## Task item
According to the text about cooking seal, where is Taylor's store located?

-- Study text follows --

Taylor says it’s hard with no hunt these days.
“You’re not allowed to touch a seal, which is too bad for a whole bunch of reasons. One thing that’s too bad is that younger people don’t know what they’re missing. Back a few years, families would come in all excited to cook a feed of flippers and they’d get their vegetables and everything to go with it,” he said.
Now? Not so much. But Taylor is nothing if not creative.
At his store in Foxtrap, they’ll occasionally put on a scatter feed and the aroma will tingle the senses.
“People come into the shop and they’ll smell and they say, ‘oh my God, what smells so good.’ We’ll tell them seal, and they’ll say they didn’t think seal smelled any good and we’ll say, ‘it smells so good because it’s being cooked properly.’ When my mom cooked it, it smelled from a half mile away. I wouldn’t go near it because in actual fact it was something like boiled blubber. That’s when you got that smell and there’s a poor smell if you don’t do it right. But doing it right is easier than people think, and it smells and tastes some good.”

-- Study text concluded --
-- Material provided follows --

Simulation summary

With HSE06 ΔSCF on r2SCAN+rVV10 geometries, we obtain for an O atom (in C2H7O3Si; bonded to C and Si; one of 2 alike) of the adsorbed product of the step O-Si(nPr)(OMe)2* + H2O → O-Si(OH)(OMe)2* + C3H8 (earlier: Si(nPr)(OMe)3 binds at O-H and loses OMe as MeOH) on SiO2(101) (α-cristobalite, single SiOH: 4.9 nm⁻²) (coverage 0.61 per nm²) (remark: its lab check passed, but had no case like this; the product may have lower forms) a core-level O 1s binding energy (from the vacuum level of the adsorbate-free surface, calibrated to one measured line) of 538.20 eV and a core-level O 1s binding-energy shift (relative to the substrate's own line) of 0.25 eV.
Calculations on Hf0.5Zr0.5O2 (polar orthorhombic, No. 29) doped with Y on 3.12% of cation sites and H on 1.56% of anion sites (stress-free, one quasi-random Zr16Hf15YO63H cell, single domain, axis 1 the long one and 3 along the polarization as counted from fluorite) with r2SCAN+rVV10 yield a clamped-ion piezoelectric constant e33 of 0.62 C/m², an internal-strain part of the piezoelectric constant e33 of -2.11 C/m² and a clamped-ion elastic constant C33 of 432 GPa.
With r2SCAN ΔSCF on r2SCAN+rVV10 geometries, we obtain for a C atom (in C6H6N; bonded to N and 2 C) of the adsorbed product of the step aniline → NHPh* + H* (aniline dissociates at a bond to H) on clean Cu(111) (coverage 1.14 per nm²) (remark: its lab check passed, but had no case like this; the product may have lower forms) a core-level C 1s binding energy (from the Fermi level, calibrated to one measured line) of 285.37 eV.
With RPBE + a wind-force scattering model, we obtain for the migration of a substitutional Ta impurity atom into a neighboring V_Ag in Ag (No. 225) (2.9 Å jump with fractional vector 0, 0.5, 0.5) (remark: the same calculation in r2SCAN missed its lab check; not relaxed in its magnetic state) an electron-wind coefficient K, the wind's effective charge times the resistivity (negative if pushed along the electron flow) (current along the jump) of -979 μΩ cm.
With GGA-PBEsol, we obtain for the tetragonal P42/nmc phase of HfO2 with Al (12.5% of cation sites) and Ge (6.25% of cation sites), charge-balanced by vacancies on 3.12% of the O sublattice (stress-free, one quasi-random Hf26Al4Ge2O62 cell) (remark: the same calculation in r2SCAN+rVV10 missed its lab check; the polar phase is strongly distorted; the tetragonal cell is distorted, and is tetragonal only on average) an energy relative to the polar Pca21 phase of -70.8 meV per formula unit.
Calculations on an S atom (bonded to N and Si of the surface; accepting an H bond from N) of reacted atomic S (turned into H2NS (with NH2 from the slab, on Si)) on β-Si3N4(0001) (6.0 NH2/nm², 6.0 NH/nm²) (coverage 0.67 per nm²) with PBEsol ΔSCF on r2SCAN+rVV10 geometries (remark: its lab check passed, but had no case like this; other products may be lower) yield a core-level S 2p3/2 binding energy (from the vacuum level of the adsorbate-free surface, calibrated to one measured line) of 166.77 eV.
With ωB97M-V//ωB97X-D3(BJ), we obtain for gaseous FeBr2(CO)2 (name: dibromodicarbonyliron) a Fe 3d share of the extra electron's orbital in the relaxed anion of 62 %, a C 2p share of the extra electron's orbital in the relaxed anion of 15 %, a Br 4p share of the extra electron's orbital in the relaxed anion of 12 %, a O 2p share of the extra electron's orbital in the relaxed anion of 9 % and a root-mean-square radius of the extra electron's orbital in the relaxed anion of 1.6 Å.
Calculations on an O atom (bonded to 1 Ga and 2 Zn; to 1 Ga and 3 Zn without the defect; 3.63 Å from the defect) at interstitial H (charge -1; as a hydroxyl; nearest metals In at 2.4 Å, Zn at 2.5 Å, In at 2.6 Å, Zn at 2.6 Å and Ga at 3.5 Å) in a-In–Ga–Zn–O with cation ratio In:Ga:Zn = 1:1:4 with HSE06 on r2SCAN geometries (remark: such values missed their lab check; a learned potential made the glass; it may ionize in a larger cell; metals trap two of the electrons, and in HSE06 such forms are almost never as stable as charge +1) yield a quadrupole coupling C_Q of ¹⁷O of -4.29 MHz.
With r2SCAN+rVV10//rev-vdW-DF2, we obtain for the reaction CO* → C* + O* on Si-terminated NiSi2(111) (remark: the same calculation in rev-vdW-DF2 missed its lab check) an activation barrier from the adsorbed reactant of 1.75 eV and an energy of the transition state relative to the gas-phase reactant of 1.44 eV.
Calculations on an O atom (of a hydroxyl; neighbours Zn at 1.94 Å (which has 4 O), Zn at 1.98 Å (4 O), Zn at 2.16 Å (4 O); H at 0.998 Å; 1.0 Å from the defect) at interstitial H (charge +1; as a hydroxyl; nearest metals Zn at 2.2 Å, Zn at 2.4 Å, Ga at 2.4 Å, Zn at 2.5 Å and Zn at 2.5 Å) in a-In–Ga–Zn–O with cation ratio In:Ga:Zn = 1:3:2 with r2SCAN with a full core hole (remark: such values missed their lab check; a learned potential made the glass) yield a shift of the onset of the O K-edge absorption (relative to the same atom without the defect) of 1.48 eV and a shift of the centroid of the O K-edge absorption (relative to the same atom without the defect) of 0.82 eV.
Calculations on the fcc Rh(111) / C2/m CuAl(010) junction (listed from the bottom up, matched at 11:1 surface cells, strained by up to 2.4%, each crystal's close-packed rows turned from the last one's by 5°) with LAK + Landauer transport (remark: the same calculation in r2SCAN missed its lab check on sharp joins of pure metals; an idealized interface; a lower structure may exist) yield a specific resistance of 1.19 fΩ m², a mean electron reflection probability (incident from the lower Rh) of 80.0 %, a mean electron reflection probability (incident from the upper CuAl) of 27.7 % and a Landauer conductance per area of 0.4506 ×10¹⁵ S/m².
Calculations on the gas-phase dissociative electron attachment e⁻ + SiCl3(NHMe) → SiCl2(NHMe) + Cl⁻ with PBE0-D3(BJ)//ωB97X-D3(BJ) (remark: not checked against measurements) yield a thermochemical threshold energy at 0 K of 1.12 eV.
Calculations on Si-doped Σ11 (113)[1-10] symmetric tilt grain boundary in fcc Rh (one solute atom per 0.84 nm²) with GGA-PBEsol (remark: only its sign in r2SCAN was checked against measurements) yield a Rice-Wang change in the work of separation per solute atom (negative if embrittling) (solute left where the cleavage finds it) of -0.56 eV.
With PBEsol on HSE06 geometries, we obtain for Si incorporated on the N sublattice (SiN) in GaN (charge 0, spin 1/2, about C1 symmetry, nucleus: Ga with 3 N at 1.95 Å and 1 Si at 2.22 Å, 2.22 Å from the atom with the most spin) a quadrupole coupling eQVzz/h of ⁶⁹Ga of -16.7 MHz and a net spin on the atom (in its Voronoi cell) of 0.002 electrons.
With PBE0-D3(BJ), we obtain for the gas-phase reaction TeMeI → TeMe + I a Te-I distance to the leaving ligand in the reactant of 2.687 Å, a total Wiberg-Mayer bond order to the leaving ligand of 0.97, a relaxed force constant of the bond that breaks of 170 N/m, a Bader charge on the leaving ligand in the reactant of -0.23 e and an electronic dissociation energy to unrelaxed fragments of 227 kJ/mol.
Calculations on MoI4* + H* → MoI3* + HI* on Si-terminated Mo3Si(110) with harmonic transition-state theory on optB88-vdW//rev-vdW-DF2 (remark: the same calculation in rev-vdW-DF2 missed its lab check on barriers; the barrier may be too low, as DFT didn't follow the whole path) yield a log10 of the forward rate constant in s⁻¹ (200 °C, per site at unit coverages) of -0.6, a log10 of the forward rate constant in s⁻¹ (300 °C, per site at unit coverages) of 2.1, a log10 of the forward rate constant in s⁻¹ (400 °C, per site at unit coverages) of 4.0 and a log10 of the backward rate constant in s⁻¹ (300 °C, per site at unit coverages) of 1.9.
With ωB97X-D3(BJ), we obtain for the TS for the homogeneous vapor-phase exchange of ligands that converts RhCl(CO)2 and SiH2I2 into RhI(CO)2 and SiH2ClI (singlet path) a Si-Cl distance (forming bond) of 2.28 Å and a Si-Cl Mayer bond order (forming bond) of 0.72.
With ωB97X-D3(BJ), we obtain for the reactant complex of the gas-phase reaction Si(CH3)3(NHSi(CH3)3) + SiH3OH → Si(CH3)3(OSiH3) + Si(CH3)3(NH2) (singlet; second reactant: a molecular model of a lone silanol, in its smallest model; surface modeled: silica) an entropy at 298 K and 1 bar relative to the separated reactants of -165.4 J/(mol K) and a total Hirshfeld charge on the first reactant's atoms of 0.11 e.
With rev-vdW-DF2, we obtain for CH3NCH2 on tetragonal MoSi2(112) with Si termination a zero-point energy change on adsorption of 0.06 eV, a net Bader charge on the adsorbate of -1.30 e, a work function change on adsorption (one adsorbate per 1.24 nm²) of -0.41 eV and a highest harmonic wavenumber of the adsorbate of 2990 cm-1.
With r2SCAN+rVV10, we obtain for the removal of one surface atom as GeCl(g) on Ge(100)-p(2×2) + 3.1 Cl/nm², adsorbed on the bare buckled-dimer surface (1.28 nm² cell) (remark: not checked against measurements; an upper bound) a removal energy (at the easiest site found, with any ligands taken from the surface) of 4.58 eV.
Calculations on gaseous CoCl2(OMe2)⁻ (triplet, in loosely held pieces, anion of: dichloro(dimethyl ether)cobalt) with ωB97X-D3(BJ) yield a zero-point energy of 2.262 eV.
Calculations on an O atom (bonded to 2 In, 1 Ga and 1 Zn; 3.33 Å from the defect) at an O vacancy holding one H (charge -1; as H on metal; the missing O was bonded to 3 In and 1 Zn; nearest metals Ga at 1.6 Å, In at 1.7 Å, In at 2.4 Å, Zn at 3.0 Å and In at 3.6 Å) in a-In–Ga–Zn–O with cation ratio In:Ga:Zn = 2:1:1 with r²SCAN (remark: not checked against measurements; a learned potential made the glass; metals trap two of the electrons, and in HSE06 such forms are almost never as stable as charge +1; without the cell's charged background, about 0.2 eV higher per unit of positive charge; with the core hole its sign may differ) yield an initial-state O 1s binding-energy shift (relative to its element's mean in the defect-free film) of 0.83 eV and an initial-state O 1s binding-energy shift (relative to the same atom without the defect) of 0.24 eV.
With harmonic transition-state theory on RPBE//rev-vdW-DF2, we obtain for the reaction cyclo[C(CHCH3)CCHCHCH]* → cyclo[C(CHCH2)CCHCHCH]* + H* on Ru(10-15) a log10 of the forward rate constant in s⁻¹ (200 °C) of 8.8, a log10 of the forward rate constant in s⁻¹ (300 °C) of 9.5, a log10 of the forward rate constant in s⁻¹ (400 °C) of 9.9 and a log10 of the backward rate constant in s⁻¹ (300 °C, per site at unit coverages) of 4.1.
With B2GP-PLYP-D3(BJ)//ωB97X-D3(BJ), we obtain for gaseous V(NMe2)2 (name: bis(dimethylamido)vanadium) (remark: not checked against measurements; spin-contaminated) a vertical ionization energy of 6.39 eV and an adiabatic ionization energy of 5.88 eV.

-- Material provided concluded --

## Output below
In Foxtrap.